Kathe Head, the city’s chief consultant on the ordinance, said with for sale units once a person buys a home it is theirs, with the caveat of the equity share agreement with the city, which is designed to discourage reselling of affordable housing.
In the case of rental units she recommended the rent remain at 30 percent as occupant earnings increase, rather than requiring a family to move if their income increased too much. Additionally, if the rent paid for an “affordable” unit was to reach market rate, then another unit in the building should be reclassified so that the total percentage of low income units remains the same.
Because the city council requested that the ordinance be updated, it’s highly likely they will approve it, and so by the beginning of November the Village South Specific Plan will also become the law of the land.

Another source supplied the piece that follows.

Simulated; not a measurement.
{"formula": "Cs4NpF10", "space_group": "I4/m", "property": "orbital make-up of the electronic states", "method": {"name": "r²SCAN+U (U = 1 eV on Np), with Löwdin's projections of the states", "program": "dft", "known_error": "We haven't tested it with a U on an f shell, and without a U another choice of orbitals often changes a share by 10 to 60% of itself, and typically moves a centre by 0.1 eV, or by 0.3 for an early metal's d and 0.7 for a metal's p."}, "notes": ["The DFT code projects the states on free atoms' orbitals, made orthogonal by Löwdin's method, and our own script averages over energy, so counts and shares are approximate.", "A shell's centre is the mean energy of the middle 80% of its filled states, over all its element's atoms, and its marks are the means around their 10% and 90% points. Its count includes its share of the bonds, so a formally empty shell has one too.", "What a shell has below the lowest energy that is counted, as in the 2s bands of N, O and F, is left out, so its count can be short.", "Energies are from the valence-band top, and states are counted down to −12 eV, or −17 for Cs 5p. A shell may have gaps between its marks, so its centre is a mean and needn't be a level. Weight in a distant band can pull a mark far out, and the centre too.", "The U lowers the filled states of the shell that it acts on and raises the empty ones, so these figures depend on its size.", "In reality the 5f states of Np are much changed by spin–orbit coupling and by correlation, which are left out, so their figures are only a rough guide.", "The shares of the highest filled and the lowest empty state are means over any states that are degenerate with them. Those within 0.3 eV can differ, since a flatter band nearby can outweigh that state.", "The rest of the states lies in shells that aren't named, such as most elements' outer s, or in no orbital, as between the atoms. Most metals' empty p shells aren't projected on, so their neighbours' counts and shares take in part of that weight.", "The empty d shell of Cs isn't projected on, so the other atoms' shares take in part of that weight.", "The d shell of Np is wide enough to take in part of the neighbours' states, so its weight in the filled states can be too high.", "These states are calculated without spin–orbit coupling, which would split Cs 5p.", "The remaining notes are on the crystal's structure and ground state.", "The ground state's moments on neptunium are the spins alone, without the orbital moments that spin–orbit coupling brings. The real moments on neptunium, and their order, may be quite different, or they may vanish.", "r²SCAN+U can choose the wrong magnetic order, or give one to a crystal that really has none."], "caution": "The crystal's structure or ground state is in some doubt; see the notes after the results.", "structure": {"cell": {"a": 10.209, "c": 6.766}, "sites": [["Cs", "8h", 0.1952, 0.4068, 0], ["Np", "2a", 0, 0, 0], ["F", "4d", 0, 0.5, 0.25], ["F", "16i", 0.0824, 0.1484, 0.1811]], "relaxed_in": "r²SCAN+U (U = 1 eV on Np)", "starting_structure": "a calculated one from the Alexandria database"}, "values": {"filled_shells": {"Cs 5p": {"electrons_per_atom": 5.9, "centre_eV": -5.39, "lower_mark_eV": -5.7, "upper_mark_eV": -4.2}, "Np 6d": {"electrons_per_atom": 1.3, "centre_eV": -4.7, "lower_mark_eV": -5.6, "upper_mark_eV": -4.3}, "Np 5f": {"electrons_per_atom": 3.2, "centre_eV": -3.11, "lower_mark_eV": -4.4, "upper_mark_eV": -1.1}, "F 2p": {"electrons_per_atom": 5.5, "centre_eV": -2.73, "lower_mark_eV": -4.9, "upper_mark_eV": -0.1}}, "shares_within_0.3_eV_of_the_valence_band_top_percent": {"F 2p": 93, "the rest": 7}, "shares_within_0.3_eV_of_the_conduction_band_bottom_percent": {"Np 5f": 79, "F 2p": 19, "the rest": 2}, "shares_of_the_highest_filled_state_percent": {"F 2p": 97, "the rest": 3}, "shares_of_the_lowest_empty_state_percent": {"Np 5f": 72, "F 2p": 25, "the rest": 3}, "other_spins_edge_below_the_valence_band_top_eV": 0.03, "other_spins_edge_above_the_conduction_band_bottom_eV": 0.85, "top_and_bottom_have_opposite_spins": false}, "ground_state": {"method": "r²SCAN+U", "program": "dft", "energy_above_hull_meV_per_atom": 0, "magnetic_order": "ferromagnetic", "kind_of_order_is_decided_in_this_method": false}, "notes_on_the_results": {"notes": ["The highest energy at which Cs 5p holds most of the states is −5.17 eV, and the next band begins 0.30 eV above that.", "The remaining notes are on the crystal's structure and ground state.", "The magnetic order is undecided, since the lowest states are too close to rank with confidence.", "The electrons with a U may settle in several states, and this is the lowest that a search found in this cell."]}, "run_times": {"this_property": ["r²SCAN+U single point with density of states (15 atoms, 5×5×5 k-mesh, 10×10×10 k-mesh for the density of states, spin-polarised): 70 s on 16 vCPUs (Intel Xeon)."]}}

Representatives from the builder Arteco Partners and Village Partners, who hope to begin the application process for the first construction under VSSP, contend the revised IHO may derail their project, South Village, by adding costs that could make it economically unviable. During public comment two weeks ago, the builder said the company had not yet determined how to offset the hit to their bottom line, citing the increased cost of building materials that had already put financial pressure on the project.
A letter dated August 10 sent to the planning commission and Mr. Johnson, Jerry Tessier, president of Arteco Partners and Don Henry, principal of Village Partners, cautioned that “the city itself has not endeavored to conduct any research up to this point to analyze the impact on housing production by a revised IHO ordinance.”
Mr. Tessier and Mr. Henry hired David Taussig Associates to perform “a thorough analysis of the potential impact of the proposed amendment to the Inclusionary Housing Ordinance,” specifically the financial impact on the proposed rental units in the company’s South Village project.
While a full report will not be ready for a few weeks, Will Saba of DTA wrote in a memorandum also dated August 10 that requiring a percentage of units be classified at low income, 60 percent of AMI versus moderate at 120 percent of AMI, would result in an annual loss of $875,000. This calculation is based on a proposed 507 rental apartments in the project, 76 of which would be affordable. He estimated the reduction in revenue would result in a 50 percent drop in the affordable component’s valuation and make it difficult to finance.
“As valuations prepared by investors and lenders for apartment projects are based on capitalization (cap) rates, within current cap rates falling in the range of about 5% of Net Operating Incomes, an $875,000 drop in annual rental revenues (assuming a 5% vacancy rate and 10% in operating expenses) would reduce the valuation of the affordable component of the Project from $29.8 million to $14.9 million,” Mr. Saba wrote.
It was not clear how Mr. Saba reached these numbers since the commission had not met yet and had not decided what percentage of low income units would be in the new ordinance. The COURIER called Mr. Saba for clarification, but had not heard back by press time.